Repeat only the stretch of lines below that runs from the line with "DFT results" through the line with "At the r2SCAN+D3(BJ)-ATM", unaltered.
++++ PROVIDED RECORDS
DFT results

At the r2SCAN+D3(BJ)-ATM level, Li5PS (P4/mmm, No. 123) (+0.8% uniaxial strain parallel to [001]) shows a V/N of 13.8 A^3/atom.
++++++++
++++ PROVIDED RECORDS
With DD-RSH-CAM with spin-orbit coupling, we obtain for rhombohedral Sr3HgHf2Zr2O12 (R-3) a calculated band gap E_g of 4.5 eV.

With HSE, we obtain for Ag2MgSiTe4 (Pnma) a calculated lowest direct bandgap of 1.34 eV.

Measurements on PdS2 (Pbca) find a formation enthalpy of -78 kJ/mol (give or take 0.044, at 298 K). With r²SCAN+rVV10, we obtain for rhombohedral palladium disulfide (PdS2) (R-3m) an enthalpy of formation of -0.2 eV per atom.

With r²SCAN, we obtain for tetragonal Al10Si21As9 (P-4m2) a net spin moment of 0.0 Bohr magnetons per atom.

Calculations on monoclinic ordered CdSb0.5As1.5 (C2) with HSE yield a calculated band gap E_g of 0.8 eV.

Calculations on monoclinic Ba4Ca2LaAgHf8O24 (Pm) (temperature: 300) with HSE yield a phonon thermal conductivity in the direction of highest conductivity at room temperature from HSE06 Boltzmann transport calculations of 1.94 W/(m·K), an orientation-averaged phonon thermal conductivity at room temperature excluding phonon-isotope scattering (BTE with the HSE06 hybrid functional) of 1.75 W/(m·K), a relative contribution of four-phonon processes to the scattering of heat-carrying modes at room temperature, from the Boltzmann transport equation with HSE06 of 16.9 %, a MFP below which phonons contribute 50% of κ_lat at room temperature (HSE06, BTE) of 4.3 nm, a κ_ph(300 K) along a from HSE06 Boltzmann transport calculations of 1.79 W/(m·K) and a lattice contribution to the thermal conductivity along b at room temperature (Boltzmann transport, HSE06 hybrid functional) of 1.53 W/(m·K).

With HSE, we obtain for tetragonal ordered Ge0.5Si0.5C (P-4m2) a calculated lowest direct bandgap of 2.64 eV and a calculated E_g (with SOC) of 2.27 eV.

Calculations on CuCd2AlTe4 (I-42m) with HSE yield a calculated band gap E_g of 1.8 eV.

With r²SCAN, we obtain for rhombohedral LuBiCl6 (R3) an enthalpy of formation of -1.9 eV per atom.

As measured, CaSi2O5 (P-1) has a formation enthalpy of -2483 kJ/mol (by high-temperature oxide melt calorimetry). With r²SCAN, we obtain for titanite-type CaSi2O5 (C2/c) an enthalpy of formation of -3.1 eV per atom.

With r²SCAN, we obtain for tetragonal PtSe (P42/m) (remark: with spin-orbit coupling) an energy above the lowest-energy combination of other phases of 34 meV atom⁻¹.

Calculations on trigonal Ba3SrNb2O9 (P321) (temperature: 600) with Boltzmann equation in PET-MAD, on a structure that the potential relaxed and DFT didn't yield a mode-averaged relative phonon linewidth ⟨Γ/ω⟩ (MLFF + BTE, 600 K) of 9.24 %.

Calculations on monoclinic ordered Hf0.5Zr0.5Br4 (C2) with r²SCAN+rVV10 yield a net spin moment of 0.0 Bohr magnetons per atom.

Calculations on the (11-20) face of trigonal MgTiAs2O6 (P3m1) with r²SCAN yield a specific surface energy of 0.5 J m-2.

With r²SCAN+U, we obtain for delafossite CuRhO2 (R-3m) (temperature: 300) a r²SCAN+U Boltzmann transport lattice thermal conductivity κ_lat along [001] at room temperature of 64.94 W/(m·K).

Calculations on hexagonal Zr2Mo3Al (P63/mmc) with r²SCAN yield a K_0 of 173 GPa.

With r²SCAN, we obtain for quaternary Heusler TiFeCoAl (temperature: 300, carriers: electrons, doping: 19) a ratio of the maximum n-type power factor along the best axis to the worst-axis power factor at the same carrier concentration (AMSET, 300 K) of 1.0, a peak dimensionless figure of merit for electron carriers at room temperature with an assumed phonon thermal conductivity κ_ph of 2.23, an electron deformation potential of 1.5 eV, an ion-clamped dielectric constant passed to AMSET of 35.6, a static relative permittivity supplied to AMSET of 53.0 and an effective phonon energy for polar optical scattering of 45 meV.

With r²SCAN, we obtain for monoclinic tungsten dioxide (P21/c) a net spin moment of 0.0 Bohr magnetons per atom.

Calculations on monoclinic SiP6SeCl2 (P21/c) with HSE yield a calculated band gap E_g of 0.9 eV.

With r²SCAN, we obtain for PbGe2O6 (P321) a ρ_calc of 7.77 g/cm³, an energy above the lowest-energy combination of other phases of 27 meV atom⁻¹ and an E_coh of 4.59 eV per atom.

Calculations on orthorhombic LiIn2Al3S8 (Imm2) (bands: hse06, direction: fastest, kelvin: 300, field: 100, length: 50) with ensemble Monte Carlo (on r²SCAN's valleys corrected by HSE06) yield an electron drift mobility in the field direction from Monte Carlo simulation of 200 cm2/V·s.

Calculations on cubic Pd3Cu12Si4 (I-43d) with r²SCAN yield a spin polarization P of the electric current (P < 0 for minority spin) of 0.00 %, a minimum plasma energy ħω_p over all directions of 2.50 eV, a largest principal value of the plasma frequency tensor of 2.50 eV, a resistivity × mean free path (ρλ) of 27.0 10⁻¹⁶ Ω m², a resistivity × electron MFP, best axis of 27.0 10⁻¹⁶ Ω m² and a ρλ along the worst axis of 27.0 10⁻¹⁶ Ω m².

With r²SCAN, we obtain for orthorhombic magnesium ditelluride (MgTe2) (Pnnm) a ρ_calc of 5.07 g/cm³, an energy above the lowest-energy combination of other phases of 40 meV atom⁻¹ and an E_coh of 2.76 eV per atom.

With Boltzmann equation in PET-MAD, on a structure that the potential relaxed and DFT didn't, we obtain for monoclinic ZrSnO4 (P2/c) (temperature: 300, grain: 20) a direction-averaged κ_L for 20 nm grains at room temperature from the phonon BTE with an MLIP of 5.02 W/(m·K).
++++++++
++++ PROVIDED RECORDS
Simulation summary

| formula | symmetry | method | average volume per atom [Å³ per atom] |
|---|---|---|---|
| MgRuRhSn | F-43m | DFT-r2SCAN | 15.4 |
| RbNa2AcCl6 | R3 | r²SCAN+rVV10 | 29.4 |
++++++++
» EXERCISE OUTPUT
DFT results

At the r2SCAN+D3(BJ)-ATM level, Li5PS (P4/mmm, No. 123) (+0.8% uniaxial strain parallel to [001]) shows a V/N of 13.8 A^3/atom.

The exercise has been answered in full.